Wednesday, May 02, 2012

Ontario International Airport (KONT) looks awfully lonely

BY CASSIE MACDUFF

Published: 02 May 2012 06:24 PM


When my plane landed at Ontario International Airport on Monday afternoon, the twin terminals were a picture of desolation.

A single United Airlines jet was pulled up to a gate at the far west end of the terminals; a single US Airways jet, at the far east end.

Between them: eerily, gate after empty gate.

I stared from the window of my Southwest flight as we bumped along the taxiway and pulled up to a gate in the lonely middle.

Every time I fly out of or into ONT, I am struck anew by the airport’s decline. As Ontario Councilman Alan Wapner says, if something doesn’t change soon, there won’t be an Ontario airport.

It’s hard to say whether the city’s efforts to regain control from Los Angeles can succeed. The harder local-control proponents push, the more Los Angeles World Airports digs in its heels.

Last week, a candidate for Los Angeles mayor — former federal prosecutor Kevin James — issued a strongly worded opinion piece in favor of transferring control of ONT to a regional authority.

He’s considered a long-shot candidate. But maybe the frontrunners — LA Controller Wendy Greuel and Councilman Eric Garcetti — will take the hint. As James points out, it’s in LA’s interests for Inland residents to use ONT: 1.3 million fewer cars on LA freeways if people aren’t driving to LAX.

The Inland airport doesn’t seem to be on the radar of the current mayor, Antonio Villaraigosa. He’s got bigger fish to fry in Washington, D.C., and elsewhere, apparently.

On Monday, LAWA put out a cryptic news release saying ONT’s general manager, Jess Romo, will “effective immediately” report to LAWA’s chief operating officer to “align (his) expanded duties.” Meaning what? LAWA officials didn’t respond to my calls on Monday.

Roma used to manage ONT. Then LAWA added Van Nuys Airport to his duties. He now divides his time between the two airports.

That was a big clue that LAWA considers ONT unimportant. For decades, ONT had its own manager. Now it shares one with another secondary LAWA airport where the locals are also unhappy with LAWA’s stewardship.

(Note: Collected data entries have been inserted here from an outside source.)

Cu 1.651 5.051 0.229
Cu -2.086 7.299 0.185
Cu 0.428 7.252 0.186
Cu 2.938 7.264 0.218
Cu 4.215 5.09 0.274
Cu -0.834 6.55 2.247
Cu -0.836 2.156 2.256
Cu 1.685 2.174 2.251
Cu 4.23 2.173 2.261
Cu 6.771 2.154 2.262
Cu 0.408 4.348 2.257
Cu 5.496 4.35 2.283
Cu -2.103 4.362 2.262
Cu 2.95 4.354 2.281
Cu -5.878 6.549 2.257
Cu 1.697 6.539 2.264
Cu -3.359 6.568 2.257
Cu 4.227 6.555 2.283
Cu 0.442 1.433 4.33
Cu 2.962 1.437 4.309
Cu 5.497 1.439 4.311
Cu -3.338 3.624 4.322
Cu -0.824 3.614 4.321
Cu 1.691 3.626 4.318
Cu 4.232 3.625 4.322
Cu 6.769 3.613 4.332
Cu -4.608 5.819 4.329
Cu -2.087 5.816 4.307
Cu 0.431 5.819 4.301
Cu 2.972 5.819 4.324
Cu 1.718 8.002 4.324
Cu 2.964 2.874 6.348
Cu 1.683 5.106 6.341
Cu 1.718 0.699 6.4
Cu -2.064 2.871 6.391
Cu 0.451 2.886 6.403
Cu 5.498 2.894 6.385
Cu 8.047 2.884 6.406
Cu -3.326 5.08 6.38
Cu -0.821 5.073 6.358
Cu 4.273 5.099 6.352
Cu -2.081 7.269 6.356
Cu 0.449 7.286 6.359
Cu 2.998 7.274 6.394
Cu 4.233 2.119 8.422
Cu 6.761 2.174 8.443
Cu -2.06 4.304 8.437
Cu 0.408 4.35 8.445
Cu -3.312 6.521 8.445
Cu -0.801 6.527 8.382
Cu 1.722 6.632 8.427
Cu -0.801 2.133 8.498
Cu 1.69 2.122 8.494
Cu 5.552 4.336 8.472
Ag 2.977 4.382 8.481
Cu -5.841 6.544 8.496
Cu 4.304 6.583 8.477
Cu 5.416 1.388 10.426
Cu -1.964 5.692 10.446
Cu 0.544 5.903 10.431
Cu 2.949 1.306 10.527
Cu -0.681 3.609 10.545
Cu 1.655 8.117 10.534
Cu 0.46 1.422 10.604
Cu -3.287 3.57 10.576
Cu 1.756 3.633 10.614
Cu 4.201 3.554 10.619
Cu 6.709 3.634 10.563
Cu -4.548 5.762 10.564
Cu 3.012 5.923 10.626
Ru 1.471 0.364 12.82
Ru 3.384 2.191 12.833
Ru 0.812 2.878 12.831
Ru 7.819 3.246 12.82
Ru -1.722 3.633 12.831
Ru 5.297 4.006 12.844
Ru 2.735 4.689 12.841
Ru 0.182 5.413 12.833
Ru -2.35 6.218 12.834
Ru 4.608 6.555 12.833
Ru 2.108 7.239 12.835
Ru -0.386 8.008 12.84
Ru 1.891 1.807 14.945
Ru -0.646 2.531 14.948
Ru 6.316 2.899 14.944
Ru 1.258 4.356 14.941
Ru -1.28 5.086 14.922
Ru -3.801 5.817 14.944
Ru 0.63 6.905 14.921
Ru -1.9 7.649 14.921
Ru 2.526 8.731 14.946
Ru 3.788 3.635 14.962
Ru 5.675 5.451 14.966
Ru 3.16 6.177 14.964
Ru 3.364 2.167 17.101
Ru 0.833 2.904 17.1
Ru 7.787 3.258 17.101
Ru -1.689 3.629 17.101
Ru 5.257 3.985 17.12
Ru 2.726 4.731 17.117
Ru 0.198 5.46 17.078
Ru -2.315 6.185 17.079
Ru 4.638 6.55 17.12
Ru -4.846 6.914 17.101
Ru 2.098 7.28 17.101
Ru -0.43 8 17.08

A periodic cell (AgCu90Ru48), relaxed in r2SCAN with the first 25 atoms held:
139
Lattice="8.8487 2.1895 0 -6.3205 6.5684 0 0 0 23.3596" pbc="T T T"
Ru 1.865 1.82 19.224
Ru -0.64 2.51 19.224
Ru 6.286 2.876 19.211
Ru 3.736 3.631 19.201
Ru 1.248 4.398 19.211
Ru -1.245 5.075 19.206
Ru 5.706 5.415 19.201
Ru -3.764 5.81 19.211
Ru 3.176 6.228 19.201
Ru -6.305 6.564 19.224
Ru 0.625 6.946 19.206
Ru -1.931 7.631 19.206
Cu 0.414 1.442 21.442
Cu 3.009 1.428 21.478
Cu 5.542 1.465 21.459
Cu 1.751 3.516 21.503
Cu -0.872 3.696 21.478
Cu 6.797 3.752 21.503
Cu 0.398 5.747 21.459
Cu -4.779 5.815 21.503
Cu -2.171 5.871 21.459
Cu 1.633 7.959 21.478
Cu 4.341 3.645 21.597
Cu -3.459 3.742 21.597
Cu 2.886 5.696 21.597
Cu 1.69 0.742 0.17
Cu -2.112 2.928 0.218
Cu 0.402 2.901 0.172
Cu 2.972 2.906 0.218
Cu 5.533 2.9 0.231
Cu 8.026 2.894 0.172
Cu -3.385 5.15 0.226
Cu -0.868 5.108 0.186
Cu 1.653 5.058 0.23
Cu -2.083 7.31 0.186
Cu 0.431 7.261 0.188
Cu 2.94 7.271 0.216
Cu 4.218 5.098 0.275
Cu 1.69 2.191 2.249
Cu -0.828 6.566 2.249
Cu -0.834 2.172 2.252
Cu 4.237 2.191 2.269
Cu 6.776 2.17 2.264
Cu -2.102 4.38 2.263
Cu 0.412 4.364 2.258
Cu 2.957 4.369 2.285
Cu 5.499 4.368 2.29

I caught up with Romo recently when he was in San Bernardino, and asked him about efforts to bring airlines back to ONT. He mentioned cost-cutting steps such as reducing the frequency of parking shuttles and closing a remote parking lot for a savings of $2 million a year.

That hasn’t stemmed the bleeding of passengers and flights, which have been in a steady nosedive since 2007, now down to 1987 numbers.

When I departed ONT five days earlier, I noticed all three exit-lane booths for the on-site parking were staffed, even though no cars were exiting. With so few customers, why not save two salaries by staffing only one booth? I wanted to ask Romo. But I couldn’t reach him Wednesday afternoon.

Meanwhile, James pointed out that LA could focus its attention on improving LAX if it gave up control of ONT. It has an offer from Ontario on the table: $50 million for LA’s general fund. Why wait for the situation to get even worse?